_THE TASK:_ Among the entries below, how many lines contain "measured"? Answer with the number only.

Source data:
Calculated properties

Q: What does LAK on r²SCAN geometries give for an O atom (bonded to 2 In, 1 Ga and 1 Zn; 3.59 Å from the defect) at interstitial H (charge -1; as a hydroxyl; nearest metals Ga at 2.5 Å, Ga at 2.7 Å, In at 2.8 Å, Ga at 3.2 Å and Zn at 3.2 Å) in a-InGaZnO4 (remark: such values missed their lab check; a learned potential made the glass; it may ionize in a larger cell; metals trap two of the electrons, and in HSE06 such forms are almost never as stable as charge +1; includes a lasting rearrangement of the glass)?
A: The ¹⁷O quadrupolar coupling constant C_Q is 2.45 MHz.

Calculated properties

Al2In2Li4Se3S5 [P1, triclinic], +1% (100) biaxial strain | GGA-PBEsol | hole mass (harmonic mean over directions) 0.613 m_e | energy relative to the unstrained cell 0.995 meV/atom | mean in-plane stress, positive in tension 0.794 GPa
GaMnAu4 [Cmmm, orthorhombic] | r2SCAN+rVV10 | density of states within about 0.2 eV of the Fermi level 0.276 states/eV per atom | spin polarisation near the Fermi level -5.59 % | largest spin moment on one atom 4.195 μB
TiIn2F6 [C2/m, monoclinic] | GGA-PBEsol | electron effective mass 1.40 m_e
Ni12Fe3Mn [P4/mmm, tetragonal], -0.5% [110] uniaxial strain | r²SCAN | density of states within about 0.4 eV of the Fermi level 0.547 states/eV per atom | spin polarisation near the Fermi level -47.11 % | largest spin moment on one atom 3.653 μB | energy relative to the unstrained cell 0.258 meV/atom | uniaxial stress, positive in tension -1.494 GPa
MnNb2Zr [P4/mmm, tetragonal] | HSE (remark: doubtful: it includes the strain energy of another functional's geometry) | formation energy 0.4 eV/atom
Ga4InAlAg2La2 [Pmm2, orthorhombic] | WC | formation energy -0.5 eV/atom
GaInPSb [P3m1, trigonal] | GGA-PBEsol | volume 27 Å³/atom
Cd3Mg2Se4Te [Imm2, orthorhombic] | WC (remark: doubtful) | hole mass (harmonic mean over directions) 0.314 m_e
C7H3ClN2O2 [P-1, triclinic] | DFT-LDA (remark: doubtful) | hole mass (harmonic mean over directions) 3.655 m_e
ScCuS2 [I-42d, tetragonal] | r²SCAN | formation energy -1.4 eV/atom
BiBa4Te2Br [I4/mmm, tetragonal] | r²SCAN | hole mass (harmonic mean over directions) 0.372 m_e | shear modulus (Hill average) 16.16 GPa | Young's modulus (Hill average) 40.48 GPa | elastic constant C11 69.49 GPa | elastic constant C12 8.26 GPa
niobium dioxide [C2/m, monoclinic] | revTPSS | density of states within about 0.4 eV of the Fermi level 0.285 states/eV per atom
Y3Ir2AgIn3 [P-62m] | revTPSS | calculated band gap 0.0 eV
Pd2Ba3P4 [C2/m, monoclinic] | r²SCAN | lowest optical phonon at the zone centre (negative if imaginary) -122.0 cm⁻¹
Cu2Ta [Immm, orthorhombic] | r²SCAN (remark: without LO-TO splitting) | highest zone-center phonon 215 cm-1
PbZr2P [P6_3/mmc, hexagonal] | PET-OMat-S (machine-learned potential) (remark: without LO-TO splitting) | highest zone-center phonon 381 cm-1
CO2-III [Cmce] | PBEsol+D3 | calculated band gap 6.6 eV
NiCoFeMn [I-4m2, tetragonal] | SevenNet-l3i5 (machine-learned potential) | bulk modulus 202 GPa
Bi8O8Te3S [P4/mmm, tetragonal], strained +1.5% in shear between [110] and [001] | r²SCAN | mean distance to the nearest neighbour 2.526 Å | shortest distance from O to its first shell of neighbours 2.308 Å | longest distance from O to its first shell of neighbours 2.363 Å
Ga3InN2As2 [Cm, monoclinic], at p = 3 GPa | OFR2 | density of states within about 0.2 eV of the Fermi level 0.076 states/eV per atom
Th2NAsO [P2/m, monoclinic] | GGA-PBEsol | volume 19 Å³/atom
Na2KP [Pmmn, orthorhombic] | SCAN+rVV10 | volume 27 Å³/atom
Ag2Cu3 [I4/mmm] | PET-MAD-S 1.6 (machine-learned potential) (remark: without LO-TO splitting) | highest zone-center phonon 215 cm-1
C6H4BClF3PO2 [C2/c, monoclinic] | r2SCAN+D3(BJ) (remark: doubtful) | hole mass (harmonic mean over directions) 6.752 m_e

{"compound": "GaInO4Zn", "space_group": "P2/m, No. 10", "system": "Zn–Ga complex (ZnGa–GaZn), Ga and Zn ordered in rows, charge +1, spin 1/2, about C1 symmetry, nucleus: In with 6 O at 2.15 to 2.21 Å, 4.68 Å from the atom with the most spin", "method": "DD-PBE0 on HSE06 geometries", "remark": "the isotropic part lacks core polarization", "isotropic hyperfine coupling constant a_iso for ¹¹⁵In [MHz]": -12.5, "anisotropic ¹¹⁵In hyperfine interaction constant b (A∥ = a + 2b) [MHz]": 0.41}
{"compound": "bixbyite In2O3", "system": "F–F complex (F_i–F_i), charge -1, spin 1/2, about C1 symmetry, nucleus: In with 6 O at 2.11 to 2.24 Å, 4.64 Å from the atom with the most spin", "method": "DD-PBE0 on HSE06 geometries", "remark": "the isotropic part lacks core polarization", "isotropic hyperfine coupling constant a_iso for ¹¹⁵In [MHz]": -15.7, "anisotropic ¹¹⁵In hyperfine interaction constant b (A∥ = a + 2b) [MHz]": 1.14}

- cinnabar-type HgSe in P3221, (10-12) surface: r2SCAN+rVV10 surface energy 0.36 J/m2
- Ta(CN2)N in C2/m: r2SCAN+rVV10 volume 14.8 Å³/atom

Calculated properties

compound & symmetry & theory & result \\
\hline
SrFe$_4$Sb$_{12}$ & Im$\bar{3}$ & r²SCAN & atomic volume 23.1 A^3/atom \\
BaSrYWO$_6$ & P$\bar{1}$ & r²SCAN & atomic volume 14.4 A^3/atom \\
ThOs2Ge2 & I4/mmm & r²SCAN & net magnetic moment μ 0.00 μB/atom \\
LaCo2H6 & Cmmm & r²SCAN & B$_0$ 97 GPa \\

Calculated properties

K<sub>5</sub>NaO<sub>2</sub>Cl<sub>2</sub> [#38] by r2SCAN with spin–orbit coupling → valence spin splitting 0.00 meV, conduction spin splitting 0.00 meV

Simulation summary

Calculations on Si3C5 (P-43m) with LAK yield an atomic volume of 9 Å^3/atom.
With PBE, we obtain for NbSiC2 (P3m1) (+2% biaxial strain in the (0001) plane) an atomic volume of 13 Å^3/atom.
With PET-MAD-S 1.6 (machine-learned potential), we obtain for NaAgO (F-43m) (-1% biaxial strain parallel to (001)) an atomic volume of 14 Å^3/atom. As measured, unstrained NaAgO (I-4m2) has a volume of 17.37 Å³/atom (diffraction).
Calculations on ordered Hf0.5Zr0.5Se2 (R-3m) (at a pressure of 6 GPa) with LAK yield an atomic volume of 22 Å^3/atom.
With r2SCAN, we obtain for HgTe (Pm-3m) an atomic volume of 27 Å^3/atom. Measurements on HgTe (F-43m) find a volume of 33.85 Å³/atom (diffraction).
Calculations on Sm4Mn3Sb8 (I-42m) with PBE yield an atomic volume of 26 Å^3/atom.
With AM05, we obtain for HfSi6C4Ge3 (R3m) an atomic volume of 14 Å^3/atom.
Calculations on Cu2InAl3 (Fmm2) with vdW-DF yield an atomic volume of 17 Å^3/atom.
With PET-OMAD-S (machine-learned potential), we obtain for CaCd2As2 (P-3m1) an atomic volume of 23 Å^3/atom. Experiment gives CaCd2As2 (P-3m1) a volume of 23.99 Å³/atom (diffraction).
Calculations on ordered Hf0.5Zr0.5O2 (R-3m) (at a pressure of 3 GPa) with AM05 yield an atomic volume of 11 Å^3/atom.
Calculations on Bi2Se3 (Pnma) (+2% biaxial strain in the (100) plane) with PBE+D3(BJ) yield an atomic volume of 28 Å^3/atom. In the lab, unstrained Bi2Se3 (Pnma) shows a volume of 28.11 Å³/atom (diffraction).
Calculations on Ti2CO2 (I-4m2) (+2% uniaxial strain along [100]) with r2SCAN yield an atomic volume of 13 Å^3/atom.
With LDA, we obtain for Se (C2/m) an atomic volume of 21 Å^3/atom. Experiment gives Se (P21/c) a volume of 29.81 Å³/atom (299 K, diffraction).
Calculations on YLuO3 (P3m1) (P3m1-ordered, unlike-pair fraction 33%) with PBE yield an atomic volume of 13 Å^3/atom.
With LDA, we obtain for NaLiTe2 (P63/mmc) an atomic volume of 26 Å^3/atom.
Calculations on Ba3ZrTi2O9 (Cmm2) with rigid-ion Morse (force field) (remark: doubtful) yield an atomic volume of 13 Å^3/atom.
Calculations on ordered In0.625Al0.375N (C2/m) (+1% biaxial strain parallel to (010)) with SevenNet-l3i5 (machine-learned potential) yield an atomic volume of 12 Å^3/atom.
Calculations on YCr4B4 (Ccce) with PBE yield an atomic volume of 11 Å^3/atom.
Calculations on alpha-As with PBE+D3(BJ) yield an atomic volume of 21 Å^3/atom. In experiments on it, the volume is 21.30 Å³/atom (4 K, diffraction).
Calculations on ordered Ge0.5Si0.5C (P3m1) with PET-OMAD-S (machine-learned potential) yield an atomic volume of 11 Å^3/atom.
With PBE, we obtain for LiSn3O4 (Cmmm) (at a pressure of 20 GPa) an atomic volume of 12 Å^3/atom.
Calculations on Hf6ZrTaN8 (Fmm2) with PBEsol yield an atomic volume of 11 Å^3/atom.
With LDA, we obtain for GeS (R3m) (-3% biaxial strain parallel to (0001)) an atomic volume of 18 Å^3/atom. When unstrained GeS (Pnma) is measured, the volume is 20.54 Å³/atom (diffraction).
With PBE, we obtain for half-Heusler MgNiBi (at a pressure of 3 GPa) an atomic volume of 20 Å^3/atom.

Simulation summary

Compound; Symmetry; Case; lab value; Theory; Remark; Result
C40 VSi₂; P6₂22; -1.2% strain applied along the [112̄0] axis; unstrained VSi2 (P6222): band gap 0 eV (a metal, no gap); LDA; -; calculated Eg 0.00 eV
LaYCo₂ intermetallic; Amm2; -; -; PBEsol; -; atomic volume 20.6 A^3/atom
NiAuAgIn intermetallic; I4̄m2; -; -; r2SCAN; -; atomic volume 16.3 A^3/atom
potassium lithium arsenide K₂LiAs; R3m; -; -; WC; doubtful; hole eff. mass (directional harmonic avg.) 0.281 m_0
manganese aluminum gallium silicide Mn₆AlGa₂Si₃; Immm; -; -; PBEsol; -; "mixing energy relative to Mn₂AlSi and Mn₂GaSi in the I4/mmm structure -3.062 meV per atom; νH 0.324; vL (polycrystal) 6.325 km s⁻¹; isotropic aggregate VS 3.227 km s⁻¹; elastic-constant Debye temperature TD 471.6 K"
zinc zirconium nitride Zn₂ZrN₂; P3̄m1; lattice parameters set to Mg₂ZrN₂ values; -; r2SCAN; without LO-TO splitting; highest-frequency Γ mode without LO–TO splitting 533 cm^-1
NiAg₅ intermetallic; Cmmm; (001) biaxial strain, ε = +0.75%; -; EAM (force field); -; "E_strain 0.513 meV per atom; average in-plane stress (σxx + σyy)/2 (tensile > 0) 0.665 GPa"
Rh₂Co₃Ni intermetallic; C2/m; -; -; r2SCAN; -; lowest Γ-point phonon frequency excluding acoustic modes (imaginary reported as negative) 120.7 cm^-1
Computed values

Calculations on HgPo (P3121) with DFT (PBEsol) yield a bulk modulus of 26 GPa.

Rh2O3(II)-type In2O3, under biaxial strain of +0.5% in the (001) plane by MACE-MPA-0 (machine-learned potential) → total energy per atom referenced to zero strain 0.530 meV/atom, mean in-plane normal stress in the tension-positive convention 1.319 GPa
AsGa, -3% strain along the [001] axis, no transverse cell relaxation by GFN1-xTB (tight binding) → total energy per atom referenced to zero strain 5.581 meV/atom, stress along the uniaxial loading direction (positive for tension) -2.491 GPa
Ba2O6PbZr (P4/mmm, no. 123) by MACE-MPA-0 (machine-learned potential) (remark: without LO-TO splitting) → highest optical phonon frequency at Γ 677 cm-1
BaZrIr6Si4 (P6/mmm) by DFT-PBEsol → near-Fermi-level density of states (DOS, window half-width ≈ 0.4 eV) 0.408 states/eV per atom
GeMn4Ni (P4/mcc, no. 124) by DFT-PBE → E_f 0.16 eV per atom
GePd6Si2 (P-62m, no. 189), +1.5% strain along the [11-20] axis, no transverse cell relaxation by DFT-r2SCAN → near-Fermi-level density of states (DOS, window half-width ≈ 0.2 eV) 0.226 states/eV per atom, total energy per atom referenced to zero strain 2.064 meV/atom, stress along the uniaxial loading direction (positive for tension) 3.069 GPa
antifluorite Rb2Se (Fm-3m, no. 225), under biaxial strain of +2.4% in the (110) plane by PET-MAD-S 1.6 (machine-learned potential) → volume 44.5 A^3/atom [measured: unstrained Rb2Se (Fm-3m): volume 42.97 Å³/atom (diffraction)]
C2SiTa (P63mc, no. 186) by SevenNet-0 (machine-learned potential) → volume 12.2 A^3/atom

Simulation summary

rhombohedral Ge₂Sn₃ (space group R3m) (+4.5% biaxial strain in the (0001) plane, other dimensions held) was studied in PET-OMAD-S (machine-learned potential) (remark: without LO-TO splitting), where its top zone-centre optical mode equals 203 cm^-1. orthorhombic PbSi₅ (space group Imm2) was studied in PET-OMAD-S (machine-learned potential) (remark: without LO-TO splitting), where its top zone-centre optical mode equals 484 cm^-1. rhombohedral CaLaAsTe (space group R3m) was studied in r2SCAN+D3(BJ) (remark: without LO-TO splitting), where its top zone-centre optical mode equals 208 cm^-1. rhombohedral TiV₂C₂ (space group R-3m) was studied in SevenNet-l3i5 (machine-learned potential) (remark: without LO-TO splitting), where its top zone-centre optical mode equals 548 cm^-1.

Within LAK, FeCoPtNi (space group Pmmm, #47) is found to have an average DOS within approximately ±0.4 eV of the Fermi level of 0.461 states/eV per atom, a spin polarization around the Fermi energy of -48.92 % and a max. atomic spin moment m<sub>s</sub> of 3.306 μ_B.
DFT results

## SrMnSn (P4/nmm), neutral Sr vacancy, 24-atom cell
r²SCAN results
remark: doubtful
net spin moment of the cell: 0.164 μB
largest spin moment on one atom: 4.340 μB

## ordered PbSe0.75Te0.25 (P4/mmm), Bi substituting for Te, sublattice concentration 1/4
SCAN results
remark: doubtful
net spin moment of the cell: 0.381 μB
largest spin moment on one atom: 0.074 μB

## Cs2SrMnBr6 (P-3m1), neutral Br vacancy, 30-atom cell
r²SCAN+rVV10 results
remark: doubtful: the run may have ended in a false, metastable or unconverged electronic or spin state
net spin moment of the cell: 14.01 μB
largest spin moment on one atom: 4.457 μB

## YGe2NbO8 (I-4m2), Bi substituting for Ge (site 1 of 2), sublattice concentration 1/6
SOGGA results
remark: doubtful
net spin moment of the cell: 0.108 μB
largest spin moment on one atom: 0.016 μB

## magnesium indium selenide (P-42m), neutral In monovacancy, supercell size: 28 atoms
r²SCAN results
net spin moment of the cell: 1 μB
largest spin moment on one atom: 0.153 μB

## Na2H4AlO4Cl (P4/nmm), neutral Cl interstitial, supercell size: 48 atoms
DFT-LDA results
net spin moment of the cell: 1 μB
largest spin moment on one atom: 0.430 μB

## W2CuYO8 (P2/c), Pb substituting for Cu, sublattice concentration 1/4
r²SCAN+rVV10 results
net spin moment of the cell: 1 μB
largest spin moment on one atom: 0.147 μB

## FeRbO6I (P312), neutral Ar in an interstitial position, supercell size: 27 atoms
GGA-PBEsol results
net spin moment of the cell: 6 μB
largest spin moment on one atom: 1.624 μB

## alpha-quartz germanium dioxide (P3121), vanadium substituting for Ge, sublattice concentration 1/9
GGA-PBEsol results
net spin moment of the cell: 1 μB
largest spin moment on one atom: 0.720 μB

## SnCdCu2Te4 (I-42m), Ti substituting for Cd, sublattice concentration 1/4
HSE results
remark: doubtful
net spin moment of the cell: 0.250 μB
largest spin moment on one atom: 0.752 μB

## paraelectric barium aluminate, Br substituting for O (5-fold site), doped with 12.5% bromine
r²SCAN+D3(BJ) results
net spin moment of the cell: 1 μB
largest spin moment on one atom: 0.069 μB

## triclinic copper tungstate, Ca substituting for W, sublattice concentration 1/4
r²SCAN+D3(BJ) results
remark: not the ground state
net spin moment of the cell: 2 μB
largest spin moment on one atom: 0.746 μB

## Hf2N2O (I4/mmm), As substituting for O, sublattice concentration 1/5
WC results
net spin moment of the cell: 1 μB
largest spin moment on one atom: 0.655 μB

## copper(I) tetracyanoborate (P-43m), Co substituting for Cu, sublattice concentration 1/4
PBEsol+SOC results
net spin moment of the cell: 1.997 μB
largest spin moment on one atom: 1.842 μB
largest orbital moment on one atom, in size: 0.425 μB

## Cu2SrO4 (I41/a), Pt substituting for Cu, sublattice concentration 1/8
TM results
net spin moment of the cell: 0.999 μB
largest spin moment on one atom: 0.457 μB

## silver tetracyanoborate (P-43m), Zn substituting for Ag, doped with 14.3% zinc
GGA-PBEsol results
net spin moment of the cell: 1 μB
largest spin moment on one atom: 0.040 μB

_SOLUTION TO THE PROBLEM:_ 3